Text excerpt –
--- START ---

The following is the author's contribution to a group paper submitted on December 12, 2012 for a class assignment in an accounting course. The author is currently pursuing a master of science in management degree from Cardinal Stritch University in Milwaukee.
Honest Accounting in the Best Interests of All
In remarks made before the NYU Center for Law and Business in New York on September 28, 1998, Arthur Levitt, then-chairman of the U.S. Securities and Exchange Commission, made a simple yet profound statement while discussing the long-term dangers of accounting tricks performed by companies both large and small, an observation that many seem to forget. He stated, “Our mandate and our obligations are clear. We must rededicate ourselves to a fundamental principle: markets exist through the grace of investors” (Levitt, 1998). Taking that statement from the chairman further, it can be argued that we are all investors – creators and sustainers of markets. Markets – whole economies – cannot exist without human beings. Therefore, each and every one of us is an economic actor. It is human beings that drive up the demand and value of raw materials, finished goods, and services – and vice-versa; that open bank accounts and invest in the stock and bond markets so that other individuals, as well as businesses and organizations, have the infusions of funds they need in order to go out into the world and drive innovation, make their own purchases, and ultimately create or help sustain jobs; that buy groceries, clothing, and an endless variety of consumer and dry goods at stores, which creates and sustains jobs starting at the storefront and reaching back through an infinite line of distributors, suppliers, and manufacturers; and that create entire new industries and niche markets through their hobbies, interests, and talents. Every dollar received by, and spent by, every human being, represents an investment of some kind.

--- END ---

Exercise objective –
List every university, center and government commission that the text on honest accounting mentions by name.

Supplied records –
--- START ---

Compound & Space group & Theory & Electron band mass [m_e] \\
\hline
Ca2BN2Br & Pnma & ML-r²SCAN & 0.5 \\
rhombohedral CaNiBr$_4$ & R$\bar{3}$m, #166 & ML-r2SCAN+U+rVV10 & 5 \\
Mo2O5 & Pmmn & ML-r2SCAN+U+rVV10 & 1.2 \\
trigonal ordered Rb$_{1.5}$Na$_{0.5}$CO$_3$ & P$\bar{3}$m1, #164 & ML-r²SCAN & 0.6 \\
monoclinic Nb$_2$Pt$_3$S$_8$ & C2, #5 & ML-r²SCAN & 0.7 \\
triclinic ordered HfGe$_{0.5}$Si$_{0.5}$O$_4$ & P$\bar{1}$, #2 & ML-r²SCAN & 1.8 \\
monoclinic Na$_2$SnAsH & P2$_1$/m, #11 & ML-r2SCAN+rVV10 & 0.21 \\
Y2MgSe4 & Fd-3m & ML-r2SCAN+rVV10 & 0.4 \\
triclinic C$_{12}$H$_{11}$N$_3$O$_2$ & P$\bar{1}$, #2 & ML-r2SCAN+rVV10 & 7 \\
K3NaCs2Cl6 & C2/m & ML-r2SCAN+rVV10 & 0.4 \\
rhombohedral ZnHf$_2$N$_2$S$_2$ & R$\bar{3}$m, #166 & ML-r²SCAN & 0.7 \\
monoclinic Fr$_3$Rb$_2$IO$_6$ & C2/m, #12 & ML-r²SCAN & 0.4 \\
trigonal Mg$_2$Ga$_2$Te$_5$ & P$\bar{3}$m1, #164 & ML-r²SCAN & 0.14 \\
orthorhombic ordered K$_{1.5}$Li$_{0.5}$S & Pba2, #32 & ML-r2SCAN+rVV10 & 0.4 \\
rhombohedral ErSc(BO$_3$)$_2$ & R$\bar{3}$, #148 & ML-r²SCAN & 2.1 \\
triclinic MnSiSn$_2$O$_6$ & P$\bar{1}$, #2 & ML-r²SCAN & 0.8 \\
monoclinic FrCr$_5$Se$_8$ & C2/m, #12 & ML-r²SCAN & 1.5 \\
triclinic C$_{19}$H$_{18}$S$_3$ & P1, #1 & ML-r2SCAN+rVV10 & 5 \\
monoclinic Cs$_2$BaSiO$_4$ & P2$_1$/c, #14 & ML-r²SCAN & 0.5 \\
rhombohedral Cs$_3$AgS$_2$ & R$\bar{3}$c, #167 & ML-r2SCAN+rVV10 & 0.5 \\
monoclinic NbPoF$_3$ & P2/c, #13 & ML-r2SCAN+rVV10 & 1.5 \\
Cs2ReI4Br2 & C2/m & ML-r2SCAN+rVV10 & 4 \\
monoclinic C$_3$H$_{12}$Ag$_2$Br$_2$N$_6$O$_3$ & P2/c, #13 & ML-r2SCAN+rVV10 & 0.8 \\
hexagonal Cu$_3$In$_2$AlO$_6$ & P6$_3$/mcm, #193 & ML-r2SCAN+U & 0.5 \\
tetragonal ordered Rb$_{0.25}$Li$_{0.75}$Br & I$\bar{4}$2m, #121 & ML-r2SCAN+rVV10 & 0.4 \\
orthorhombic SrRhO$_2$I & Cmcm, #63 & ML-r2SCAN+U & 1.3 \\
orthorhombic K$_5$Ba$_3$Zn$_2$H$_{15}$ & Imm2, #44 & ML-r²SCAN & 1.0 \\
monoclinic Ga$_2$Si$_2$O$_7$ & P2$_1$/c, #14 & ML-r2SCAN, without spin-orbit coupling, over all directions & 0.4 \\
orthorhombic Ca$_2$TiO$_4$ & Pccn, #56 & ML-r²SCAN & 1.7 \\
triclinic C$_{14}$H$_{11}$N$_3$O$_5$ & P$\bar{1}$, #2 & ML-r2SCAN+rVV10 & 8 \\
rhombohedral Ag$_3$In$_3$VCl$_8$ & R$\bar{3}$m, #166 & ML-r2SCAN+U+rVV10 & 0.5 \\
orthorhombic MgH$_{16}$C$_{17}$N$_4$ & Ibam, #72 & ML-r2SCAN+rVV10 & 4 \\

--- END ---
--- START ---

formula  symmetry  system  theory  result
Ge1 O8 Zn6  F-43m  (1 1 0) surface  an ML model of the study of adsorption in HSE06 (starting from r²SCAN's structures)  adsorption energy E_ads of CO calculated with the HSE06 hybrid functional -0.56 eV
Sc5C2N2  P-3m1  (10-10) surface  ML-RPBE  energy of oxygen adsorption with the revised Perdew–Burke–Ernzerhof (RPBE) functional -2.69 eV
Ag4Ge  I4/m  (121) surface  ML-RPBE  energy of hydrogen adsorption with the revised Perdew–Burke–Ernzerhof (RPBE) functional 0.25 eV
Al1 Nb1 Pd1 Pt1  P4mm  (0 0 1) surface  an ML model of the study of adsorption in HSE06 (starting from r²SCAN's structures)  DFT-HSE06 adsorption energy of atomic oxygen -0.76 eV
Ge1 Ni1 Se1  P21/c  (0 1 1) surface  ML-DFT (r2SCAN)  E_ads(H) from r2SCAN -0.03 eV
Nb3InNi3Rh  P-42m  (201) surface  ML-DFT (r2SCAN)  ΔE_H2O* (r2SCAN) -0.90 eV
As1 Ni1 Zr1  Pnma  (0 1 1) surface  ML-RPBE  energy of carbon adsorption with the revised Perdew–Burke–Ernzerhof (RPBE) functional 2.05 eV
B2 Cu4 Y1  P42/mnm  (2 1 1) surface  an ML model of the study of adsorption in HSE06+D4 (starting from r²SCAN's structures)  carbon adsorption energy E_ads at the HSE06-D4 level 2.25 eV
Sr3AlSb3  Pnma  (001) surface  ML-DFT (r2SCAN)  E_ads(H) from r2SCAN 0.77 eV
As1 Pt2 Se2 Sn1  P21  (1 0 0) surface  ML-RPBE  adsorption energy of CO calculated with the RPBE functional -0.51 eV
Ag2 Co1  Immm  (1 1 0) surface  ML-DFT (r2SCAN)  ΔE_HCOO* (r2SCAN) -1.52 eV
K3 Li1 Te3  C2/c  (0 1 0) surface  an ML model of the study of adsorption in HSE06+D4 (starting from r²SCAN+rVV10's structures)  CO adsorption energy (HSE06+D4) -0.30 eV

--- END ---

Exercise answer –
- Cardinal Stritch University
- NYU Center for Law and Business
- U.S. Securities and Exchange Commission